Timothy Bradley and redemption in boxing
Attempting to explain the merit of boxing to the unenlightened, regardless of how well conveyed, rarely bears fruit.
The occasional success depends heavily on getting your audience to accept the simple fact that there is more to boxing than meets the eye.
From this point forward it becomes possible to explain, for instance, that boxing can be seen as a microcosm of life and its challenges; an example of the human spirit in the face of adversity.
Or that having a favourite boxer doesn’t just mean appreciating their capacity as an athlete but identifying with their character as a fighter.
The list of boxing’s veiled intricacies goes on.
On Sunday in Carson, Timothy Bradley turned in a performance that transcended sport and served to remind observers of boxing’s unequaled propensity to reflect the most human of struggles.

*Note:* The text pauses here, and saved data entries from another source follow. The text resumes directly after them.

      0.07631     11.72741      4.45585        -0.000895     -0.000388      0.004402
      3.14230     11.48420      3.24406        -0.001943      0.001882     -0.001570
      6.89393      1.65801      0.41715         0.002053     -0.001698      0.001290
      6.44483      2.15386      3.64880        -0.010955     -0.002054     -0.002463
      0.07930      1.78486      2.57661        -0.009452      0.004543     -0.000591
      4.44800      5.29656      2.92397        -0.018236     -0.023188     -0.049534
      8.02968      5.16138      1.74774         0.047513     -0.016267     -0.004767
      2.55647      8.08389      1.93036         0.009996      0.003934      0.042816
     -1.02242      8.22065      3.10855        -0.064664      0.041339     -0.010424
      5.52150      8.63859      4.39413         0.018555     -0.001811      0.009652
      5.96151      8.22594      0.82837         0.010223     -0.001369     -0.016007
      1.04434      5.15562      4.02864         0.018535      0.015586      0.005291
      1.48189      4.74383      0.46045        -0.012097     -0.019380     -0.015227
 -----------------------------------------------------------------------------------
    total drift:                                0.025115     -0.002931     -0.066999
```

Its 22 atoms have −232.1893 eV, or −10.55406 eV each, and its largest force is 0.077 eV/Å. Those leftover forces are taken off the slab's, and the work that they do is added back to its energy, so that only the face moves the atoms.

The slab's point 1:

```
       N       E                     dE             d eps       ncg     rms          rms(c)
DAV:   1    -0.690351263678E+03   -0.69035E+03   -0.10220E+01  2264   0.776E+00    0.799E+00
DAV:   2    -0.690278073116E+03    0.73191E-01   -0.47687E-01  2568   0.127E+00    0.709E+00
DAV:   3    -0.690213050567E+03    0.65023E-01   -0.28472E-01  2384   0.891E-01    0.274E+00
DAV:   4    -0.690229360045E+03   -0.16309E-01   -0.98827E-02  2600   0.470E-01    0.559E-01
DAV:   5    -0.690215374513E+03    0.13986E-01   -0.29408E-02  2272   0.279E-01    0.265E-01
DAV:   6    -0.690214849909E+03    0.52460E-03   -0.96244E-03  2584   0.137E-01    0.144E-01
DAV:   7    -0.690214761426E+03    0.88483E-04   -0.67980E-04  2680   0.446E-02    0.121E-01
DAV:   8    -0.690214518181E+03    0.24324E-03   -0.94440E-05  2432   0.293E-02    0.874E-02
DAV:   9    -0.690214240336E+03    0.27785E-03   -0.37418E-04  2600   0.557E-02    0.341E-02
DAV:  10    -0.690214255446E+03   -0.15110E-04   -0.45488E-04  2592   0.503E-02    0.320E-02
DAV:  11    -0.690214401392E+03   -0.14595E-03   -0.35136E-04  2472   0.307E-02    0.297E-02
DAV:  12    -0.690214417068E+03   -0.15676E-04   -0.19905E-05  1672   0.997E-03
   1 F= -.69021442E+03 E0= -.69021442E+03  d E =-.150308E-14

  FREE ENERGIE OF THE ION-ELECTRON SYSTEM (eV)
  ---------------------------------------------------
  free  energy   TOTEN  =      -690.21441707 eV

  energy  without entropy=     -690.21441707  energy(sigma->0) =     -690.21441707

 dipolmoment           0.000000      0.000000     -0.007795 electrons x Angstroem

 POSITION                                       TOTAL-FORCE (eV/Angst)
 -----------------------------------------------------------------------------------
      7.70525      7.25395      8.38990        -0.034335     -0.053760     -0.055118
      5.70621      1.29007      8.56279        -0.002401     -0.014361     -0.121548
      2.26748      5.74276      8.54373        -0.207615     -0.184859     -0.300028
      4.53480      7.52905      9.12450         0.018174     -0.029371     -0.124211
      1.27187     12.16685      9.43651        -0.001836      0.046816     -0.107101
      9.28039      5.87076     10.23788         0.035094      0.079948     -0.164911
      4.23171      7.91872     12.67377         0.006742      0.039925     -0.080394
      1.90610      1.76724     13.40555         0.033700      0.017471     -0.061339
      8.65248      6.36786     13.67257        -0.008600     -0.005911      0.136639
      0.87809      8.06527     13.99431         0.016726      0.006178     -0.136580
      6.35408      0.31151     14.27985        -0.028460     -0.015211      0.065276
      5.30136      6.51612     14.99480        -0.006198     -0.037343      0.068727
     10.37927      8.56063     17.43222        -0.072184     -0.039343      0.130274
      8.22631      2.27287     18.24598         0.006203     -0.036202      0.096601
      4.99388      6.91011     18.53875        -0.023554      0.038339      0.095235
      7.25158      8.70844     19.10579         0.216229      0.211344      0.322398
      2.54148      0.79683     19.12185         0.028710      0.005510      0.119151
      1.83292      7.18374     19.26990        -0.018141      0.062309      0.068152
      6.90494      1.71171      6.98537        -0.038735     -0.016849      0.098450
     10.65809     11.29090      7.76364         0.032595      0.027943      0.092433
      3.83761      1.94368      8.17913         0.030648      0.013992      0.035603
      6.90317     11.64191      8.85716         0.019508      0.016627      0.027335
     10.22589      1.80930      9.17882         0.003974     -0.036306      0.007283
      3.14416     11.48461      9.78921        -0.020944      0.005636      0.019260
      6.44792      2.18136     10.22534        -0.014848     -0.008127      0.004924
     10.20098     11.70907     11.00665         0.006907     -0.006574      0.008409
      3.09428      2.18433     11.82299        -0.012228     -0.024106      0.051808
      6.85387     11.75696     12.63045         0.006277     -0.001161     -0.004571
     10.15469      2.42516     13.03714         0.005780     -0.001194      0.015193
      3.09518     12.12617     13.70322         0.001691     -0.013498      0.004777
      6.40556      2.31118     13.98245        -0.002913      0.010278     -0.007425
      9.46856     12.01052     14.64990        -0.003126      0.003073     -0.019975
      2.64518      2.68017     15.05465        -0.006102      0.005296      0.000141
      6.40257     12.25372     15.86169         0.014504      0.023664     -0.048257
      9.41895      2.72945     16.67131        -0.009217      0.001411      0.001952
      3.05081     12.26515     17.45259         0.012487      0.013541     -0.001083
      6.35225      2.95334     17.89687         0.028327     -0.001868     -0.017162
      8.16177      0.27332     18.50830        -0.003851      0.037629     -0.010391
      2.59867      2.80378     18.82788        -0.025913     -0.026080     -0.027942
      4.40227      0.13033     19.52395        -0.041294     -0.004501     -0.041154
      8.97117      3.15447     19.91357        -0.034924     -0.023476     -0.087697
      1.32586      0.38003     20.68754         0.039205      0.022868     -0.096590
      1.46641      4.74521      6.84937         0.017483      0.050341      0.139577
      6.03300      8.24996      7.39283        -0.146400     -0.037392     -0.007185
      8.07265      5.09626      8.36960         0.082404      0.011783      0.004004
      2.50499      8.07364      8.35890         0.067332      0.032185      0.136633
      4.43345      5.30234      9.35644         0.069112      0.048322     -0.010893
      9.19148      8.17189      9.70499         0.011871      0.055938      0.057487
      1.22392      5.20524     10.59849         0.024895     -0.010357      0.133259
      5.47622      8.64322     10.88217        -0.040033      0.005783      0.147513
      7.80814      5.27015     11.86629         0.032587     -0.021040      0.009823
      2.16186      8.75226     12.23421        -0.026120      0.033389      0.009587
      4.23003      5.68770     13.15358         0.057790     -0.044067      0.001402
      8.88272      8.61021     13.33620        -0.012568      0.013719      0.033860
      0.64835      5.82288     14.32981         0.020784     -0.018140     -0.041394
      5.30383      8.74697     14.51439        -0.054518      0.042121      0.000777
      7.37059      5.68194     15.43448         0.008663     -0.036326      0.002994
      1.72185      9.16491     15.79997        -0.035727      0.004660     -0.010965
      4.05379      5.78994     16.78349         0.024600     -0.012395     -0.128226
      8.31428      9.23661     17.06092        -0.035619      0.013631     -0.138763
     10.46049      6.26231     17.96663         0.018415     -0.032376     -0.037147
      5.08989      9.13357     18.27731        -0.053766     -0.072669      0.034273
      7.02406      6.37645     19.30831        -0.044705     -0.025149     -0.135718
      1.44609      9.33930     19.30526        -0.071049     -0.039554     -0.026041
      3.50329      6.20150     20.28078         0.145347      0.008625      0.016395
      8.02520      9.73668     20.79658        -0.006838     -0.080728     -0.147799
 -----------------------------------------------------------------------------------
    total drift:                               -0.032604     -0.020430      0.024824
```

The slab's point 2, which is its lowest:

```
       N       E                     dE             d eps       ncg     rms          rms(c)
DAV:   1    -0.689832904326E+03   -0.68983E+03   -0.60352E+01  2112   0.114E+01    0.264E+00
DAV:   2    -0.690247610219E+03   -0.41471E+00   -0.34853E+00  2592   0.319E+00    0.985E-01
DAV:   3    -0.690256033731E+03   -0.84235E-02   -0.62993E-02  2656   0.496E-01    0.818E-01
DAV:   4    -0.690254641995E+03    0.13917E-02   -0.55070E-03  2648   0.148E-01    0.604E-01
DAV:   5    -0.690256881300E+03   -0.22393E-02   -0.22664E-02  2552   0.284E-01    0.196E-01
DAV:   6    -0.690257332942E+03   -0.45164E-03   -0.56772E-03  2496   0.130E-01    0.132E-01
DAV:   7    -0.690257312682E+03    0.20260E-04   -0.44340E-04  2688   0.376E-02    0.118E-01
DAV:   8    -0.690257338199E+03   -0.25517E-04   -0.11836E-04  2232   0.195E-02    0.819E-02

For Bradley the fight against Ruslan Provodnikov meant far more than the chance to defend his WBO Welterweight title, rather it offered him the opportunity for redemption. An objective far more elusive than victory, especially in boxing.
Bradley sought redemption for failing to engage Manny Pacquiao in their June 2012 bout but even more-so because, despite the lacklustre performance, the judges awarded Bradley a split decision victory.
Bradley himself has admitted that he probably would have been better off had he lost that fight. Following the bout he received death threats from fans, found it near impossible to secure any high profile opponents and watched the lustre of his star fade dramatically.
Whether the backlash was warranted is of secondary concern, the central issue is Bradley’s desire to atone for his previous display and his understanding of exactly the kind of performance required to do so.
Redemption in boxing is notoriously hard to attain. It is not necessarily achieved through victory, rather it is earned in much the same way it is beyond the boxing ring.
Admission of guilt, a display of remorse and most importantly the desire to make amends for your actions. Bradley’s performance against Provodnikov proved conclusively that he is not the fighter we saw in the ring against Pacquiao.
Rather he is the special kind of fighter who has the audacity to go out of his way to prove a point.
The fight against Provodnikov needn’t have been so difficult for Bradley. Had he fought at a distance and used his athleticism and speed to score points the fight may have gone the way of most other Bradley fights. Yet, he appeared to consciously engage Provodnikov at all costs in an attempt to express his remorse for backing down against Pacquiao.
There was not a single trace of cowardice in Bradley’s approach to his last fight and what is more remarkable is his decision to fight with such reckless abandon when he could easily have elected for a safer option.
To put yourself on the line in such a manner is one thing when it’s all you know, but to dismiss the easier alternative in favour of an immeasurably more difficult option takes the kind of courage the boxing public had decided Bradley did not have.
The extent of the fallout from the Pacquiao flop may have been warranted. There is, however, no room to dispute the success of Bradley’s shot at redemption.